The Board held that there were very significant differences between the Continuing Funding Clause and the Incremental Funding Clause that replaced it. When the contracting officer made the switch without attempting to negotiate a bilateral modification, the Corps reduced its own contractual obligation without giving any valuable consideration in return to Kelly-Ryan. This was, according to the board, “the very definition of a material breach of an express term of the contract.” In addition, the Board’s change in the clause breached the Corps’ implied duty of good faith and fair dealing because the Corps was aware of the need for a change in policy regarding the funding of the continuing contracts before it awarded Kelly-Ryan’s contract, but never so advised the contractor.
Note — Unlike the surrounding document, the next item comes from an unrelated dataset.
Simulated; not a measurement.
{"formula": "NaSnMoF6", "space_group": "P-31c", "property": "effective masses", "method": {"name": "r²SCAN+U without spin–orbit coupling or phonons, as the bare bands' conductivity masses, averaged over each edge's carriers at 300 K", "program": "The DFT code and BoltzTraP2 26.3.1", "known_error": "We have no test on magnets, whose masses depend strongly on the functional and the U."}, "notes": ["A carrier's mass is the harmonic mean over directions.", "The distance to the next band is the least at one k-point, among the states within 0.1 eV of the edge.", "A density-of-states mass is that of one band with both spins which would hold as many carriers.", "Spin–orbit coupling on its heavy atoms can change the masses markedly.", "The moments are held in their order, which a real crystal may have lost at 300 K. Another order, even of nearly the same energy, can halve or double a heavy mass.", "These masses can depend strongly on the U, and with the same U two codes differed by a quarter in one of our tests. Real carriers in such a crystal may hop as small polarons, which are left out.", "Coordinates of k are in the reciprocal axes of the conventional cell.", "The remaining notes are on the crystal's structure and ground state.", "The gap in r²SCAN+U may be too narrow, but a U on Mo or W can also open a gap in a crystal that is really a metal.", "r²SCAN+U can choose the wrong magnetic order, or give one to a crystal that really has none."], "caution": "Some of these results are doubtful; see the notes after them.", "structure": {"cell": {"a": 5.719, "c": 9.827}, "sites": [["Na", "2c", "1/3", "2/3", 0.25], ["Sn", "2b", 0, 0, 0], ["Mo", "2d", "2/3", "1/3", 0.25], ["F", "12i", 0.027, 0.3637, 0.636]], "relaxed_in": "r²SCAN+U (U = 2.7 eV on Mo)", "starting_structure": "a calculated one from the Alexandria database"}, "values": {"electron_mass_mₑ": 0.93, "electron_masses_by_direction_mₑ": {"in the ab plane": 1.0, "along c": 0.76}, "electron_density_of_states_mass_mₑ": 1.2, "effective_density_of_conduction_states_at_300_K_per_cm3": 3.5e+19, "conduction_bottom_at": "Γ", "distance_to_the_next_conduction_band_of_its_spin_eV": 0.44, "distance_to_the_conduction_bottom_of_the_other_spin_eV": 0.09, "hole_mass_mₑ": 1.8, "hole_masses_by_direction_mₑ": {"in the ab plane": 2.0, "along c": 1.5}, "hole_density_of_states_mass_mₑ": 1.7, "effective_density_of_valence_states_at_300_K_per_cm3": 5.6e+19, "valence_top_at": "near k = (0.67, −0.33, 0.29)", "distance_to_the_next_valence_band_of_its_spin_eV": 0.31, "distance_to_the_valence_top_of_the_other_spin_eV": 0.82}, "ground_state": {"method": "r²SCAN+U", "program": "dft", "energy_above_hull_meV_per_atom": 53, "magnetic_order": "ferromagnetic", "kind_of_order_is_decided_in_this_method": false}, "notes_on_the_results": {"notes": ["HSE06 puts the conduction bottom at M, so the electrons' masses may differ from these.", "The remaining notes are on the crystal's structure and ground state.", "The magnetic order is undecided, since the lowest states are too close to rank with confidence.", "The gap depends on the order: in r²SCAN+U and on the same k-points, another state, with opposed spins and no net moment, has a gap that is 0.26 eV wider."]}, "run_times": {"this_property": ["r²SCAN+U single point with band energies, 6 runs (18 atoms, 196 k-points, spin-polarised): from 14 s (bands at 1 k-point) to 54 s (bands at 320 k-points) on 16 vCPUs (Intel Xeon), summing to 3.7 min.", "BoltzTraP2, band interpolation and Boltzmann transport (18 atoms, 5 bands, 405 irreducible k-points): 6 s on 4 vCPUs (AMD EPYC).", "Together these used 60 vCPU-minutes."]}}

The Board called this a “bait and switch” tactic which was a breach of the implied duty of good faith and fair dealing. Ultimately, the Board awarded Kelly-Ryan $20.7 million in breach damages, based on “restitution” (giving the contractor the benefit of the bargain).
Takeaway: Two thoughts:
(1) Contracting Officers should advise contractors during the bidding phases of reasonably expected changes in the law or policy, so there is no need for “bait and switch” after the contract is awarded; and
(2) Changes in the payment terms of a contract cannot be made by unilateral change order—they must be made through a bilateral process that gives the contractor an opportunity to seek consideration (payment) where their payment rights are significantly affected. No contracting officer should issue unilateral change orders except in areas where the clause in the contract discussing such orders explicitly permits a change. And payments are not included in the modification clauses at FAR 52.243-1 through FAR 52.243-7.